What you want ultimately depends on whether your input data is a 1D or 2D array, and whether your grid and blocks are 1D or 2D. The simplest case is both 1D:

shmem[threadIdx.x] = gmem[blockDim.x * blockIdx.x + threadIdx.x];

This is coalesced. The rule of thumb I use is that the most rapidly varying coordinate (the threadIdx) is added on as offset to the block offset (blockDim * blockIdx).
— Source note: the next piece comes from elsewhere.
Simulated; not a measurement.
{"formula": "Ca3Mn2Ge3O12", "space_group": "I4_1/a", "property": "band gap and magnetic moments under pressure", "method": {"name": "r²SCAN+U (U = 1.7 eV on Mn), from cells of slightly less and more volume with the shape and atoms relaxed, at 0 K", "program": "dft", "known_error": "In our tests of r²SCAN on nine mostly stiff crystals without moments, the gap's dE/d ln V was on average 1.0 eV from the measured one and its dE/dP 7 meV per GPa, though a soft crystal's error per GPa can be many times that, and those tests say nothing of a magnet's slopes."}, "notes": ["The remaining notes are on the crystal's structure and ground state.", "In our tests on oxides, the gap in r²SCAN with a U missed measured ones by 0.5 eV on average, and was about as often too wide as too narrow.", "r²SCAN+U can choose the wrong magnetic order, or give one to a crystal that really has none."], "caution": "Some of these results are doubtful; see the notes after them.", "values": {"gap_slope_with_pressure_meV_per_GPa": 5.5, "gap_slope_with_log_volume_eV": -0.74, "least_direct_gap_slope_with_log_volume_eV": -0.8, "log_moment_slope_with_log_volume": 0.19, "hydrostatic_bulk_modulus_GPa": 135}, "structure": {"origin_choice": 2, "cell": {"a": 12.323, "c": 12.368}, "sites": [["Ca", "8e", 0, 0.25, 0.3722], ["Ca", "16f", 0.1251, 0.0027, 0.7503], ["Mn", "8c", 0, 0, 0], ["Mn", "8d", 0, 0, 0.5], ["Ge", "4a", 0, 0.25, 0.125], ["Ge", "4b", 0, 0.25, 0.625], ["Ge", "16f", 0.1251, 0.4962, 0.7583], ["O", "16f", 0.0321, 0.4459, 0.8564], ["O", "16f", 0.0357, 0.0501, 0.3377], ["O", "16f", 0.0482, 0.1492, 0.0358], ["O", "16f", 0.0521, 0.3467, 0.5326], ["O", "16f", 0.1438, 0.0373, 0.5455], ["O", "16f", 0.1623, 0.4696, 0.0599]], "relaxed_in": "r²SCAN+U (U = 1.7 eV on Mn)", "starting_structure": "a measured one from the Crystallography Open Database"}, "ground_state": {"method": "r²SCAN+U", "program": "dft", "energy_above_hull_meV_per_atom": 0, "band_gap_eV": 1.36, "magnetic_order": "antiferromagnetic"}, "notes_on_the_results": {"notes": ["With 2% less and more volume (steps of 0.02 in ln V), and the shape and atoms relaxed, in the same magnetic order, the pressure changes by +2.83 and −2.56 GPa, which is a bulk modulus of 135 GPa. Each 1% of volume changes a by 0.33% and c by 0.35%.", "The r²SCAN+U gap changes by +15 meV when squeezed and by −14 meV when stretched, so dE/d ln V is −0.74 eV and dE/dP is 5.5 meV per GPa.", "The least direct gap changes by +16 meV when squeezed and by −15 meV when stretched, so its dE/d ln V is −0.80 eV and its dE/dP is 5.9 meV per GPa.", "The integral of the spin density's size, which is 0.42 μB per atom, changes by −0.38% when squeezed and by +0.40% when stretched, so d ln m/d ln V is 0.19.", "Its elastic constants didn't settle whether the structure is mechanically stable, and these results are for it with its symmetry kept.", "A slope of under 1 eV in the volume is within the method's error, so even its sign is unsure."]}, "run_times": {"this_property": ["r²SCAN+U relaxation in a fixed cell, 5 runs (80 atoms, 45 k-points, spin-polarised): from 2.8 min (4 steps) to 4.8 min (6 steps) on 16 vCPUs (AMD EPYC), summing to 18 min.", "r²SCAN+U single point with band energies, 3 runs (80 atoms, 45 k-points, bands at 45 k-points, spin-polarised): 2.4 to 3.1 min each on 16 vCPUs (AMD EPYC), summing to 8.6 min.", "Together these used 7.0 vCPU-hours."]}}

The end result is that the indexing stride between threads in the block is 1. If the stride gets larger, then you lose coalescing.
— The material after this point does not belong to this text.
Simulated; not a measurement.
{"formula": "Mg2FeIrGe2", "space_group": "Ibam", "property": "plasma frequency and Fermi velocity", "method": {"name": "r²SCAN", "program": "The DFT code and BoltzTraP2 26.3.1", "known_error": "In our tests on 28 metals, its plasma frequencies missed the measured ones by 13% in the median and were mostly too high, most of all in the magnets Fe and FeSn, at 1.7 and 2.6 times the measured."}, "notes": ["BoltzTraP2 interpolated the bands from 3128 irreducible k-points. The sums over the Fermi surface are at 300 K, without spin–orbit coupling, averaged over magnetic domains. The plasma frequency is Drude's, unscreened. All electrons are taken to have one mean free path λ, which isn't calculated. Correlations that make electrons heavier are left out.", "These are the figures of the magnetic order that is given, and can change much with that order.", "The remaining notes are on the crystal's structure and ground state.", "r²SCAN puts the magnetic metals Cr, Fe and Co too low in energy beside many of their compounds, so one that has been made can seem unstable, most of all where that element is among its competing phases.", "r²SCAN can give a metal moments that are too large, or that the real one lacks, and can choose the wrong order."], "values": {"plasma_frequency_eV": 1.64, "rms_fermi_velocity_1e5_m_per_s": 3.0, "resistivity_times_mean_free_path_1e-16_ohm_m2": 59.0, "lowest_plasma_frequency_eV": 1.33, "highest_plasma_frequency_eV": 1.9, "resistivity_times_mean_free_path_along_best_axis_1e-16_ohm_m2": 44.8, "resistivity_times_mean_free_path_along_worst_axis_1e-16_ohm_m2": 89.1}, "structure": {"cell": {"a": 5.532, "b": 12.602, "c": 5.73}, "sites": [["Mg", "8j", 0.2382, 0.3383, 0], ["Fe", "4a", 0, 0, 0.25], ["Ir", "4b", 0.5, 0, 0.25], ["Ge", "8j", 0.2371, 0.1212, 0]], "relaxed_in": "r²SCAN", "starting_structure": "a calculated one from the Alexandria database"}, "ground_state": {"method": "r²SCAN", "program": "dft", "energy_above_hull_meV_per_atom": 76, "magnetic_order": "antiferromagnetic"}, "notes_on_the_results": {"notes": ["The plasma frequency is 1.90 eV along c, 1.64 along a and 1.33 along b, with a root mean square of 1.64. On their own k-mesh, these sums have 0.19 states per eV and atom at the Fermi level.", "The resistivity times λ is 44.8 × 10⁻¹⁶ Ω m² along c, 57.6 along a and 89.1 along b, with a harmonic mean of 59.0."]}, "run_times": {"this_property": ["r²SCAN single point with band energies, 17 runs (24 atoms, 240 k-points, spin-polarised): from 67 s (bands at 57 k-points) to 4.7 min (bands at 447 k-points) on 16 vCPUs (AMD EPYC), summing to 57 min.", "BoltzTraP2, band interpolation and Boltzmann transport, 5 runs (24 atoms, 16 bands): from 3 s (57 irreducible k-points) to 57 s (3,128 irreducible k-points) on 4 vCPUs (Intel Xeon), summing to 74 s.", "Together these used 15 vCPU-hours."]}}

The simple rule (on Fermi and later GPUs) is that if the addresses for all threads in a warp fall into the same aligned 128-byte range, then a single memory transaction will result (assuming caching is enabled for the load, which is the default). If they fall into two aligned 128-byte ranges, then two memory transactions result, etc.
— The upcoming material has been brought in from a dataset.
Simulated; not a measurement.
{"formula": "Sn", "space_group": "Fd-3m", "property": "relaxed structure and ground state", "method": {"name": "r²SCAN", "program": "dft", "spin_orbit_shift_from": {"band gap": "r²SCAN+SOC"}, "in_general": "The crystal is relaxed with density functional theory in a plane-wave PAW code, using r²SCAN, a meta-GGA functional, with spin. DFT starts from a learned potential's guess (PET-MAD or PET-OMat) where that lies near the starting structure, and from the starting structure too where the guess goes far. A few collinear magnetic orders are tried wherever a moment survives, and the relaxation keeps the starting symmetry unless such an order lowers it. All this is at 0 K, for perfectly ordered crystals, without zero-point energy, spin–orbit coupling, a Hubbard U or long-range dispersion forces."}, "notes": ["Formation energy: 0.000 eV per atom, from grey Sn (space group Fd-3m).", "Grey tin, the reference for Sn, really lies about 0.02 eV per atom below white tin, the metal (Mehl et al., arXiv:2010.07168), and r²SCAN makes that 0.13. So a metal's formation energy can be about 0.1 eV too high for each Sn atom, as our fit to measured intermetallics also finds, with a wide scatter. That changes its energy above competing phases only as far as elemental Sn is one of those competing phases."], "structure": {"origin_choice": 2, "cell": {"a": 6.566}, "sites": [["Sn", "8a", 0.125, 0.125, 0.125]], "relaxed_in": "r²SCAN", "starting_structure": "a measured one from the Crystallography Open Database", "before_relaxation": {"space_group": "Fd-3m", "origin_choice": 2, "cell": {"a": 6.491}, "sites": [["Sn", "8a", 0.125, 0.125, 0.125]]}}, "values": {"volume_Å3_per_atom": 35.39, "density_g_per_cm3": 5.57, "formation_energy_eV_per_atom": 0.0, "cohesive_energy_eV_per_atom": 3.26, "band_gap_eV": 0.0, "formation_energy_with_spin_orbit_eV_per_atom": 0.0, "band_gap_with_spin_orbit_eV": 0.0, "magnetic_order": "none"}, "measured": ["Measured at an unlisted temperature: a = 6.491 Å (Wyckoff, Crystal Structures, volume 1, 1963; COD 9008568). The relaxed volume is 3.5% larger."], "notes_on_the_results": {"notes": ["Relaxed Sn: space group Fd-3m, 2 atoms in the primitive cell, 35.39 Å³ per atom, 5.57 g/cm³", "Neighbours: Sn has 4 Sn at 2.84 Å [tetrahedron].", "Magnetism: no moments survive from a start with parallel spins.", "Band gap (r²SCAN): none, or under 0.05 eV, as the valence and conduction bands touch or nearly do. The density of states at the Fermi level, averaged over about 0.1 eV, is under 0.02 per eV per atom.", "Band gap in r²SCAN, with spin–orbit coupling: none, as the valence and conduction bands overlap by at least 0.15 eV. Without it there is none, as they touch. The coupling hardly changes the density of states at the Fermi level.", "In r²SCAN the coupling hardly changes the formation energy."]}, "run_times": {"this_calculation": ["r²SCAN single point (2 atoms, 5×5×5 k-mesh, spin-polarised): 3 s on 4 vCPUs (Intel Xeon).", "r²SCAN relaxation, 2 runs (2 atoms): 5 s (14×14×14 k-mesh, 2 steps) and 8 s (11×11×11 k-mesh, 4 steps) on 4 vCPUs (Intel Xeon).", "r²SCAN single point with band energies, 4 runs (2 atoms, 9×9×9 k-mesh): from 2 s (bands at 9 k-points) to 7 s (bands at 332 k-points) on 4 vCPUs (Intel Xeon), summing to 16 s.", "r²SCAN single point with density of states (2 atoms, 2,000 k-points): 8 s on 4 vCPUs (Intel Xeon).", "r²SCAN+SOC single point with density of states (2 atoms, 2,000 k-points): 24 s on 4 vCPUs (Intel Xeon).", "r²SCAN+SOC single point with band energies (2 atoms, 2,000 k-points, bands at 8 k-points): 20 s on 4 vCPUs (Intel Xeon).", "Together these used 5.6 vCPU-minutes."]}}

On GT2xx and earlier GPUs, it gets more complicated. But you can find the details of that in the programming guide.

Additional examples:

Not coalesced:

shmem[threadIdx.x] = gmem[blockDim.x + blockIdx.x * threadIdx.x];

Not coalesced, but not too bad on GT200 and later:

stride = 2;
shmem[threadIdx.x] = gmem[blockDim.x * blockIdx.x + stride * threadIdx.x];

Not coalesced at all:

stride = 32;
shmem[threadIdx.x] = gmem[blockDim.x * blockIdx.x + stride * threadIdx.x];

Coalesced, 2D grid, 1D block:

int elementPitch = blockDim.x * gridDim.x;
shmem[threadIdx.x] = gmem[blockIdx.y * elementPitch + 
                          blockIdx.x * blockDim.x + threadIdx.x]; 

Coalesced, 2D grid and block:

int x = blockIdx.x * blockDim.x + threadIdx.x;
int y = blockIdx.y * blockDim.y + threadIdx.y;
int elementPitch = blockDim.x * gridDim.x;
shmem[threadIdx.y * blockDim.x + threadIdx.x] = gmem[y * elementPitch + x];

Answer 2

Your indexing at 1 is wrong (or intentionally so strange it seems wrong), some blocks access same element in each thread, so there is no way for coalesced access in these blocks.

Proof:

Example:

Grid = dim(2,2,0)

t(blockIdx.x, blockIdx.y)

//complete block reads at 0
t(0,0) -> sData[threadIdx.x] = gData[0];
//complete block reads at 2
t(0,1) -> sData[threadIdx.x] = gData[2];
//definetly coalesced
t(1,0) -> sData[threadIdx.x] = gData[threadIdx.x];
//not coalesced since 2 is no multiple of a half of the warp size = 16
t(1,1) -> sData[threadIdx.x] = gData[threadIdx.x + 2];

So its a "luck" game if a block is coalesced, so in general No

But coalesced memory reads rules are not as strict on newer cuda versions as before.
But for compatibility issues you should try to optimise kernels for lowest cuda versions, if it is possible.

Here is some nice source:

http://mc.stanford.edu/cgi-bin/images/0/0a/M02_4.pdf